The tunnel pictured below does not target any particular specie, but is part of a general effort to reduce collisions between cars and animals; as the photo proves, the tunnel is clearly large enough for a human to pass through. Also critical is the earthen floor, which helps create a more seamless habitat for a traveling animal than an abiotic strip of cement.
The Sudbury Valley Trustees have installed cameras to monitor the success of the tunnels; their website confirms that they do enjoy use from mammals (and even a few birds) of various sizes.
The Town of Concord, formerly home to Transcendentalist writers Thoreau and Emerson, has a history of strong environmental stewardship, and my suspicion is that the population largely embraced the introduction of such an infrastructure improvement, whereas in other locations it might arouse remonstrations as a frivolous use of taxpayer dollars. However, the town’s Natural Resource Commission apparently partnered with the state highway department to include these box culverts during a broader infrastructural upgrade, in which the Commonwealth installed retaining walls and median dividers, while integrating the wildlife underpasses into the overall design process. This appears to me to be a politically savvy move, because it could mitigate most of the fallout among taxpayers that would take place if the Commonwealth introduced the wildlife improvements as a separate highway project on its own terms. These box culverts most likely cost slightly less as well, since they were part of a larger improvement and did not demand any demolition or structural alterations on their own terms.
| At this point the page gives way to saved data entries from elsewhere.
Crystal; Symmetry; Case; Functional; Remark; Result
CaAgIrRh₂; No. 164; -; ML-r²SCAN; -; plasma frequency 4.18 eV
YScAl4Bi2S12; I4/mcm; -; ML-r2SCAN+rVV10, without spin-orbit coupling, over all directions; -; mean electron mass 1.06 m_e
SrNb₂Se₃O₃; No. 55; -; ML-r2SCAN and HSE06; -; electronic permittivity 7.22
Fe₂Ni; No. 140; Ni–Fe antisite pair, charge: 0; ML-r²SCAN; -; energy to exchange two nearby atoms 0.17 eV
Ga₀.₁₈Ge₀.₁₄Se₀.₄₄S₀.₂₄ glass; -; -; ML-HSE; a learned potential made the glass; estimated gap without tail states 2.34 eV
Ca₂Ag₃Sn₅; No. 36; -; ML-r²SCAN; -; plasma frequency 3.17 eV
Ir₂FeAl; No. 225; -; ML-r²SCAN; -; plasma frequency 4.53 eV
NbSe₂–single-layer WSSe (S side down) interface; -; -; ML-r2SCAN+rVV10 with HSE06 band edges; this method failed a lab check; electron barrier 1.48 eV
LaLuO₃/CaHfO₃ heterostructure, pseudomorphic on CaHfO₃(001); -; -; an ML model of a dielectric-dependent hybrid + spin-orbit coupling; this method failed a lab check; hole barrier from the first layer into the second 0.93 eV
ReBe₂; No. 166; -; ML-r²SCAN; -; phonon-limited resistivity at 300 K 16.0 μΩ cm
tetragonal InGaP₂(100) [zincblende (110)]/tetragonal Ca₄Sb₂O(001) stack; -; -; ML-r2SCAN+rVV10; this method failed a lab check; work of separation 0.58 J/m²
amorphous Ge35B34Si31 oxide; -; -; ML-r²SCAN; a learned potential made the glass; static dielectric constant 4.33
IrTe2 on Si(111); -; -; ML-r2SCAN with HSE06 band edges; this method failed a lab check; electron barrier 0.56 eV
Ti₂Nb₄O₉; No. 165; -; ML-r2SCAN+U; without LO-TO splitting; top optical phonon 697 cm-1
WSi₂(110)–single-layer GeSe interface; -; -; ML-r2SCAN+rVV10; -; unrelaxed work of separation 1.59 J/m²
ZrRhAl; No. 62; -; ML-r2SCAN+rVV10; -; shear modulus 40.7 GPa
InₓGa₁₋ₓP (x = 0.9375)/AlₓGa₁₋ₓAs (x = 0.4375) heterostructure, pseudomorphic on GaAs(001); -; -; ML-HSE06 + spin-orbit coupling; this method failed a lab check; electron barrier from the first layer into the second 0.54 eV
film of Al₀.₈Ge₀.₂N₁.₀₇ on single-layer WSe₂; -; -; ML-r2SCAN with hybrid band edges; "a learned potential made the glass; this method failed a lab check"; electron barrier 0.69 eV
Bi on CdS(0001); -; -; ML-r²SCAN; -; interface energy 0.47 J/m²
yttrium niobate; No. 88; -; ML-HSE; -; estimated band gap 5.50 eV
Li4AlSi4Ni3; Cmc21; -; ML-r2SCAN, quasi-harmonic to first order; -; mean linear thermal expansion at 300 K by r2SCAN 16.2 10⁻⁶/K
Mn₂Si(P₂O₇)₂(1 0 0) surface; No. 15; from the bulk band edges; ML-HSE; -; ionization energy 7.04 eV
HfCu₂Zn₁₀; No. 69; -; ML-r²SCAN; -; bulk modulus 118 GPa
Sc₆Si₁₁Mo₁₁Au₁₀; No. 123; -; ML-r²SCAN; -; energy of formation -0.52 eV/atom
crystalline MoVN₂ electrode on ZrO₂, with 2 O/nm² at the interface; -; -; ML-r²SCAN; a learned potential made the glass; unrelaxed work of separation 3.19 J/m²
hafnium lanthanum oxynitride glass (La/(Hf+La) = 0.44, N/(N+O) = 0.6); -; -; ML-r²SCAN; a learned potential made the glass; static dielectric constant 25.7
InₓGa₁₋ₓAs (x = 0.4375)/CdₓMg₁₋ₓSe (x = 0.0625) heterostructure, pseudomorphic on In₀.₁₂₅Al₀.₈₇₅As(001); -; -; ML-HSE06 + spin-orbit coupling; this method failed a lab check; hole barrier from the first layer into the second 1.75 eV
L12 ScRh₃(111)/hexagonal CaIn₂P₂(0001); -; -; ML-r2SCAN+rVV10 with HSE06 band edges; this method failed a lab check; electron barrier 1.09 eV
Zr₄ZnGa; No. 124; -; ML-r²SCAN; -; energy of formation -0.34 eV/atom
CsCrP2S7; C2; -; ML-r²SCAN; -; mean electron mass 5.3 m_e
Ra₂PtScO₆; No. 225; -; ML-r²SCAN; -; plasma frequency 1.63 eV
Ta2VBr6Cl3O3; Iba2; -; ML-r2SCAN+rVV10; -; shear modulus 8.9 GPa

Estimates, from a fitted model

# ML-estimated heat of formation [eV/atom]; ML-estimated Debye temperature Θ_D [K]; ML-estimated highest phonon frequency [cm-1]
Li16Ta2N8O: -1.03 601 839
Cl<sub>6</sub>GdLi<sub>2</sub>Na: -2.32 251 310
Nb<sub>4</sub>Ti: -0.05 265 223
DyO<sub>3</sub>Y: -3.91 445 621
AuS: -0.04 143 347
MgO<sub>5</sub>Sm<sub>2</sub>Sr: -3.49 440 652
Fe<sub>3</sub>Na<sub>2</sub>NdO<sub>7</sub>: -2.20 484 668
La<sub>2</sub>O<sub>2</sub>Ta: -2.42 285 426
Cu<sub>4</sub>V<sub>3</sub>: 0.06 400 307
PbS<sub>2</sub>: -0.36 206 471
Co<sub>3</sub>Tl<sub>9</sub>Y: 0.02 162 194
Ni<sub>2</sub>MnGa<sub>0.3</sub>Si<sub>0.7</sub>: -0.42 369 348
TlRbS: -0.81 128 223
Br<sub>4</sub>KTl (I4<sub>1</sub>/a): -1.06 110 205
In<sub>5</sub>Cu<sub>5.064</sub>P<sub>1.266</sub>S<sub>7</sub>O<sub>4</sub>: -0.89 272 685
Cl<sub>2</sub>Er<sub>2</sub>O<sub>4</sub>Si: -3.37 351 963
Fe<sub>0.1536</sub>Zn<sub>1.7664</sub>Ti<sub>1.04</sub>O<sub>4</sub>: -2.46 512 742
Ag<sub>2</sub>Se<sub>0.8</sub>S<sub>0.2</sub>: -0.12 152 257
TiAl0.7Pd1.3: -0.68 311 319
Ce<sub>31</sub>Sn<sub>20</sub>: -0.77 188 161
Pt3Pd: -0.01 249 204
In<sub>2</sub>Ni: -0.20 268 191
Na6TiCu3Br16: -1.28 148 277
CuAs<sub>0.8</sub>P<sub>0.2</sub>O<sub>5.5</sub>H<sub>4</sub>: -1.20 399 2980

Estimates, from a fitted model

# ML-estimated band gap [eV]
Zn0.07Mn0.93Ga2Se4 2.5
Tl2ZrF2(SO3)2 4.1
Pt3W0.8Ir1.2O7 1.4
Na2Cr4O13 2.0
orthorhombic ZnAgPS2 [Cmc21, no. 36] 2.2
VAg(BrO4)2 2.2
LiCrS1.6Se0.4 1.4
Si0.026Ge0.1642As0.8018Sn0.008 1.0
BiI0.4Br0.6 [C2/m] 0.17
Sr2GdTaO6 4.7
GaAs0.93Bi0.07 1.0
MnS0.9Se0.1 2.8
cubic LiZn0.5Hg0.5P [F-43m, no. 216] 1.2
Ca3Fe2O5Cl1.5Br0.5 2.1
LiNO2.7C0.3 4.3
CsNa0.3K1.7Sb 1.0
trigonal CaAg2S2 [P-3m1, no. 164] 2.2
NaYTe2 2.3
La0.15Ce0.35Sr0.475Ca0.025FeO3 1.8
Bi6Ga2GeS14 1.6
Ca2GeSe4 2.1
In3BrO4 3.0
ZnSe0.92O0.08 2.4
Ba2MgP2 1.4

A fitted model's guesses for real and hypothetical materials (not first-principles results)

Calculations on Ba₃Mn₈SnGe₂Pd₂ [Imm2] with ML-DFT (r2SCAN) yield a minimum Drude plasma frequency over polarization directions of 0.91 eV.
ML-r2SCAN+rVV10 gives non-crystalline Si0.55B0.26La0.19O1.775 (remark: a learned potential made the glass) a Young's modulus of 57 GPa. ML-r2SCAN gives the TiCr2/c-BN(110) contact an interface energy of 3.0 J/m². ML-r2SCAN+rVV10 gives triclinic HfZrO4(001) [baddeleyite (001)] on top of CaCN2(01-12) (remark: this method failed a lab check) a work of separation of 1.2 J/m². ML-r2SCAN predicts that the interface between crystalline HfYN2 and HfO2 (remark: a learned potential made the glass) has a unrelaxed work of separation of 2.5 J/m².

Estimates, from a fitted model

ML-estimated linear coefficient of thermal expansion [ppm/°C]
KCo0.96Fe0.04O2.06 | 17.1
ordered Sr$_{0.5}$Ba$_{1.5}$Si (Pmc2$_1$) | 16.2
SbAlCO$_6$ | 6.9
InHfNdN | 9.6
Cr$_2$ZnLi$_2$O$_8$ | 16.7
NaTaAs2S8 | 19.5
Ni$_{0.69}$Mn$_{0.31}$ | 13.0
Pt$_{0.95}$Ir$_{0.05}$ | 8.7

# Surrogate-model predictions for real and hypothetical materials (not simulated directly)

Q: What does ML-DFT (r2SCAN) give for the La5Si3/diamond (111) contact?
A: The specific interface energy γ_i is 2.95 J/m2.

Q: What does ML-hybrid DFT (HSE06) give for PdZn15Si8S8 (#5)?
A: The estimated energy gap is 0.26 eV.

Q: What does ML-r2SCAN with HSE06 band edges give for Pd substituting for Zn (Pd_Zn) in SrZnO2 (#62) (remark: further charges may be stable)?
A: The (+/0) charge transition level above the VBM is 1.50 eV.

Q: What does ML-DFT (r2SCAN) give for Y3ScHg2Ge4 (Im-3)?
A: The estimated energy gap is 0.00 eV.

Task: estimate the ML-DFT (r2SCAN) result for Sc2NiIr (Fm-3m).
Answer: compression modulus 148 GPa

Task: estimate the ML-hybrid DFT (HSE06) result for KAsP2S6 (P21).
Answer: estimated energy gap 3.14 eV

Task: estimate the ML-HSE06 with spin-orbit coupling where it matters result for K4MgP14 (#13).
Answer: electron effective mass 1.37 mₑ

Q: What does ML-r2SCAN+rVV10 give for non-crystalline Ti0.59Si0.26La0.15O1.93 (remark: a learned potential made the glass)?
A: The Young's modulus is 96 GPa.

Task: estimate the ML-DFT (r2SCAN) result for Nb2CSe2 (#166).
Answer: electrical resistivity at 300 K 73 μΩ·cm

Q: What does ML-RPBE give for the (11-22) Cr2InC surface (#194)?
A: The E_ads(O) from RPBE is -0.72 eV.

Q: What does ML-r2SCAN+rVV10 give for non-crystalline Te0.75Ge0.13Sb0.12 (remark: a learned potential made the glass)?
A: The density ρ is 5.64 g/cm³.

Task: estimate the ML model of the study of adsorption in HSE06 (starting from r2SCAN's structures) result for the (101) AgPtO2 surface (#10).
Answer: HSE06 adsorption energy of H -1.89 eV

Task: estimate the ML-r2SCAN with HSE06's shift result for amorphous Ge28Se48S9Te15 (remark: a learned potential made the glass; this method failed a lab check).
Answer: estimated Tauc-plot optical bandgap 1.34 eV

Q: What does ML-r2SCAN+D4 give for Ba3Cu10Te11 (#5)?
A: The compression modulus is 46.0 GPa.

Task: estimate the ML-HSE06 with spin–orbit coupling result for the AlSb0.9375As0.0625–GaSb0.6875P0.3125 heterointerface (substrate: InAs0.25Sb0.75(001)) (remark: this method failed a lab check).
Answer: valence band offset (first layer relative to the second layer) -0.47 eV

Task: estimate the ML-DFT (r2SCAN) result for the (102) Ba16PbPt7O24 surface (#38).
Answer: E_surf 0.76 J/m2

Task: estimate the ML-r2SCAN+rVV10 result for a film of Rh (001) on YSi (111) (CrB type) (remark: this method failed a lab check).
Answer: work of interfacial separation per unit area 4.43 J/m2

Task: estimate the ML-r2SCAN+rVV10 result for amorphous B45Si40Ge15 oxynitride with 50% N (remark: a learned potential made the glass).
Answer: density ρ 2.64 g/cm³

Q: What does an ML model of a dielectric-dependent hybrid with spin–orbit coupling give for the Sr0.5Ba0.5TiO3–SrSn0.25Hf0.75O3 heterointerface (substrate: SrTi0.75Ge0.25O3(001)) (remark: this method failed a lab check)?
A: The valence band offset (first layer relative to the second layer) is 0.92 eV.

Q: What does ML-r2SCAN with HSE06 band edges give for the RhBi/GaAs (110) contact (remark: this method failed a lab check)?
A: The n-type Schottky barrier is 0.72 eV.

Q: What does ML-DFT (r2SCAN) give for the (111) La3GaO surface (#221)?
A: The E_vac − E_F is 3.14 eV.

Task: estimate the ML-DFT (r2SCAN) result for amorphous S94Sc6 oxide (remark: a learned potential made the glass).
Answer: ΔE_f -2.06 eV/atom

Task: estimate the ML-r2SCAN+rVV10 result for CsRbDy2Zn2Te6 (#3).
Answer: hole mass 0.52 mₑ

Task: estimate the ML-DFT (r2SCAN) result for CaIn (I4/mmm).
Answer: Drude plasma energy ħΩ_p 4.49 eV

In all likelihood these projects will become more prevalent in the United States with each passing year; I believe New Jersey has a few wildlife overpasses, which serve much the same function as a pedestrian bridge but are usually much wider and again covered with an earthen floor. If other jurisdictions adopt the Concord approach and integrate the design with broader street improvements, these wildlife crossings could ascend among the public perception from a luxury to a desirable safety feature that protects both humans and animals.